*** Supplied text
Apollo

Tomonari Nishikawa
USA/Japan | 2003 | 16mm | 6 min

Nishikawa’s senior thesis film was created with rayograms (placing objects on the film in a darkroom) and a still, 35mm film camera that extended the image into the soundtrack area. The result is a film where the projector reads the image as sound, creating a frenetic aural counterpoint to the graphical images he chose.

Market Street

Tomonari Nishikawa
USA | 2005 | 16mm | 5 min

A series of frame-by-frame, Super 8mm Sketch Films which Nishikawa made in graduate school in San Francisco paved the way for this commissioned film, which celebrates A Trip Down Market Street (1906) through a vertiginous reinterpretation. Matching disparate shapes from one frame to the next, Nishikawa uses the shapes of the city to pull the viewer with stunning visual propulsion down San Francisco’s main drag.

Clear Blue Sky

Tomonari Nishikawa
USA | 2006 | Digital | 4 min

For this rare video work, Nishikawa replaced the camera lens in front of the sensor with a slit-like opening, mimicking a camera obscura effect. Through this perspective, he turned the summer frolickers of San Francisco’s Washington Square into streaks of light and shadow.

16-18-4

Tomonari Nishikawa
Japan | 2008 | 35mm | 3 min

Using a 35mm toy photo still camera, which has sixteen lenses, Nishikawa shot the horse races at the Japanese Derby. Shown as a 35mm film, the image is made up of a grid of four shots, repeated across four frames, creating a unique visual rhythm as a portrait of a racecourse.

Lumphini 2552

Tomonari Nishikawa
Thailand | 2009 | 35mm | 3 min

Another film shot on a 35mm still camera, in which the image was used to create the soundtrack. This time, Nishikawa shoots in Lumphini Park in Bangkok, Thailand, where the organic structures of the fauna soften his grid structures, even as his interest in internal image rhythms continuously comes to the fore.

Tokyo - Ebisu

Tomonari Nishikawa
Japan | 2010 | 16mm | 5 min

The intricate, interwoven train lines of Tokyo were an inspiration to shoot a clockwise trip around the JR Yamanote Line. Nishikawa captures the platforms of the first ten stations, re-exposing the film multiple times. Each take exposed a different section of the platform at a different moment in time, with the combined image amplifying the visual energy of commuting.
******
--- Aim of the exercise ---
Using the film program notes, explain why the projector reads the image as sound in Apollo. Keep it to one or two sentences.
*** Data extract
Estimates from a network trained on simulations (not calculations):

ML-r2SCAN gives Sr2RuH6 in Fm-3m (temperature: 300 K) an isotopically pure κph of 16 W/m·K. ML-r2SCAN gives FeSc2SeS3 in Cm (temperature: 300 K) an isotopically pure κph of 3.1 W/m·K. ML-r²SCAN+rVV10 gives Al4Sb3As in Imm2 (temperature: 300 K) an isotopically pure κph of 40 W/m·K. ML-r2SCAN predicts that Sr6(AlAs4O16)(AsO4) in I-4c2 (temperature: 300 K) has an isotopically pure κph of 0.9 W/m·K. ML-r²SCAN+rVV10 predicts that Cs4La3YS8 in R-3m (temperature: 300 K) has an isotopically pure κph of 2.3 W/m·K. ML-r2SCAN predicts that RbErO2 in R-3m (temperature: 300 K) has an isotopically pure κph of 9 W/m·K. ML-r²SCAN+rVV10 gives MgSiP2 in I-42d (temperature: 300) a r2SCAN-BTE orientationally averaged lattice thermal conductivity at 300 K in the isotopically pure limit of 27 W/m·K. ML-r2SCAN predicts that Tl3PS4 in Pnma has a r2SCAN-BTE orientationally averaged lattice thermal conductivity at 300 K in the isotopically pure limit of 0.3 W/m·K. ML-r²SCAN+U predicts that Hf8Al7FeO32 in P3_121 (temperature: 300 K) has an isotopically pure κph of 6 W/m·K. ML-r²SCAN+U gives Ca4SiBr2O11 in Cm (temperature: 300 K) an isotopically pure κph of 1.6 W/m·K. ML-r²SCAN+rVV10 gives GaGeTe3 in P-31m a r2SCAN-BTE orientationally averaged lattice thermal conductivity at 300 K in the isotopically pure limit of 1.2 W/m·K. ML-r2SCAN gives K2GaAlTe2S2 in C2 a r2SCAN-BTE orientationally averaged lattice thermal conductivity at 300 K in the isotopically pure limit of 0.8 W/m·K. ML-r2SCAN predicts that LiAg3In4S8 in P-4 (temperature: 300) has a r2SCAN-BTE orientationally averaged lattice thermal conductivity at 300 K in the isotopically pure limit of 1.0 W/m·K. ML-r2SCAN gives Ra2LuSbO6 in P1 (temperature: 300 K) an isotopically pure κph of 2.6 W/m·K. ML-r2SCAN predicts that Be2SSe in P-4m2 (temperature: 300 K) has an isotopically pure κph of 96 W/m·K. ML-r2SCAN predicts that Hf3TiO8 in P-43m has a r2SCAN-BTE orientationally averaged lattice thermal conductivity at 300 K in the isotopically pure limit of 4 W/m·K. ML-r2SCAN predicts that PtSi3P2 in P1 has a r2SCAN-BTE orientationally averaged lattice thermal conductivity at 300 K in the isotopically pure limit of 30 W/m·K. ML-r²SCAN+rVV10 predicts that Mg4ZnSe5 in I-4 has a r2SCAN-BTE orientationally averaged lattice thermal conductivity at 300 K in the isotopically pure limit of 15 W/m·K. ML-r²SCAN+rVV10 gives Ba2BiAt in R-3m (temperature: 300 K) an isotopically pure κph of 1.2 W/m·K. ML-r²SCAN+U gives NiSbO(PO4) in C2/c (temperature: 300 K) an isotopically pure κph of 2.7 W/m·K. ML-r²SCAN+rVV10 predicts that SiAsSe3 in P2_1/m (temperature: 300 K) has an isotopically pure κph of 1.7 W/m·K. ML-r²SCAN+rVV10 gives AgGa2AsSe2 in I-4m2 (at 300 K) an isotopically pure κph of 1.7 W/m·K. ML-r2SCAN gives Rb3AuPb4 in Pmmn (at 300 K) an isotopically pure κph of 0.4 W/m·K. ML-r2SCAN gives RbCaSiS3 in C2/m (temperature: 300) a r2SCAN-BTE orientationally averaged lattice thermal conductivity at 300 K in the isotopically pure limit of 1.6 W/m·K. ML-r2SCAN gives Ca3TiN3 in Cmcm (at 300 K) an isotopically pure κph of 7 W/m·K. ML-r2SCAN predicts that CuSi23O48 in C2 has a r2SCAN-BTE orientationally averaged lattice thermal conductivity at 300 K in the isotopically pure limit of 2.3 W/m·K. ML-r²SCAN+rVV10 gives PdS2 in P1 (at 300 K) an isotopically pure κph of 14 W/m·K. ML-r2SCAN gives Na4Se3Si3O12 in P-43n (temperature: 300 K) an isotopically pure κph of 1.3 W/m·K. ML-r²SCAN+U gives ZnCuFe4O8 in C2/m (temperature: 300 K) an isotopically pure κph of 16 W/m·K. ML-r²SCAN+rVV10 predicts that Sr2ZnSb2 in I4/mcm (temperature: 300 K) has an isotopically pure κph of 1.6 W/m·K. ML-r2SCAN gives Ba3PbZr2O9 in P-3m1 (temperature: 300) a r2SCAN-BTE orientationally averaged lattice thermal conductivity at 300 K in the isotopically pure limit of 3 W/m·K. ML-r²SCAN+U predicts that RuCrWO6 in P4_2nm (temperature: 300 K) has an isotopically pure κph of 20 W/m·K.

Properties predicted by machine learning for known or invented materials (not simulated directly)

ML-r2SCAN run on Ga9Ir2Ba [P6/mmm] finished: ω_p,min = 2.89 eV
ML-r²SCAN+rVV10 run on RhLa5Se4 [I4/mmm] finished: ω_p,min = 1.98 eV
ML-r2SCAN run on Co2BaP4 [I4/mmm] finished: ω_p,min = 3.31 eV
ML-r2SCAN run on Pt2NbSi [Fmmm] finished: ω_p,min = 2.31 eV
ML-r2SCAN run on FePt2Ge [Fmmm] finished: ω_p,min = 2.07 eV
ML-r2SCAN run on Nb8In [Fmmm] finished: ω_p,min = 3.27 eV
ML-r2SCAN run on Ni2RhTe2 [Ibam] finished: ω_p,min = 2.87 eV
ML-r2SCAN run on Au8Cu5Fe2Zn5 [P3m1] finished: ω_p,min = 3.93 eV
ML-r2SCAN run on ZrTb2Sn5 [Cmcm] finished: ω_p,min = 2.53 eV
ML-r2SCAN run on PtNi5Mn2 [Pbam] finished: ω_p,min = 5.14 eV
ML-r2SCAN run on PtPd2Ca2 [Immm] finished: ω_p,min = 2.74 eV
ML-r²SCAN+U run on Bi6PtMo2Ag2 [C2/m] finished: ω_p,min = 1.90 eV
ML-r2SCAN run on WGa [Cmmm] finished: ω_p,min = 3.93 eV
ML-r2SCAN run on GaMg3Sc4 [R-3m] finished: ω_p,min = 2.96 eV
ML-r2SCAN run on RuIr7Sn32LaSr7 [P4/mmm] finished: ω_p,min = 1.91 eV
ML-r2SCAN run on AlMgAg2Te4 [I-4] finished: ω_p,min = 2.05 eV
******
*** Data extract
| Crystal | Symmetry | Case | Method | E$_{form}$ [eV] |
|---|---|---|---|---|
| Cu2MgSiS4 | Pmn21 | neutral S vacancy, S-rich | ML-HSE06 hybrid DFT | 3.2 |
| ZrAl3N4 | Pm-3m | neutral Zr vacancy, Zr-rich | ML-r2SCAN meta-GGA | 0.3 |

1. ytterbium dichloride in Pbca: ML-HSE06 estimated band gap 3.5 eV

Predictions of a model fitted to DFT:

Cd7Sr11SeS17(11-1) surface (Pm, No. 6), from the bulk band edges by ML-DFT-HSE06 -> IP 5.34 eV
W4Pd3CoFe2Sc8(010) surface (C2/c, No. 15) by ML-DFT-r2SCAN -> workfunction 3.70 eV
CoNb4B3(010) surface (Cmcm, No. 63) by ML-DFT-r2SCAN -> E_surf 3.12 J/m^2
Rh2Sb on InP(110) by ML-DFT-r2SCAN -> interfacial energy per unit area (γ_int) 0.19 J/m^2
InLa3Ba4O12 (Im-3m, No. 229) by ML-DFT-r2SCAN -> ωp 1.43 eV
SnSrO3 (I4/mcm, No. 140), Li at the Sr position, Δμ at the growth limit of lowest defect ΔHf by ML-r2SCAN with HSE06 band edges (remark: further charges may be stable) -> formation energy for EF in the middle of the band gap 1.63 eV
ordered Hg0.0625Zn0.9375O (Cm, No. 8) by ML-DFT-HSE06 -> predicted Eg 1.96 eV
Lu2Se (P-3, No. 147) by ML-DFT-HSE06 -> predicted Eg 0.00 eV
******
--- Solution for this problem ---
The film was made with rayograms and a still, 35mm film camera that extended the image into the soundtrack area. As a result, the projector reads the image as sound.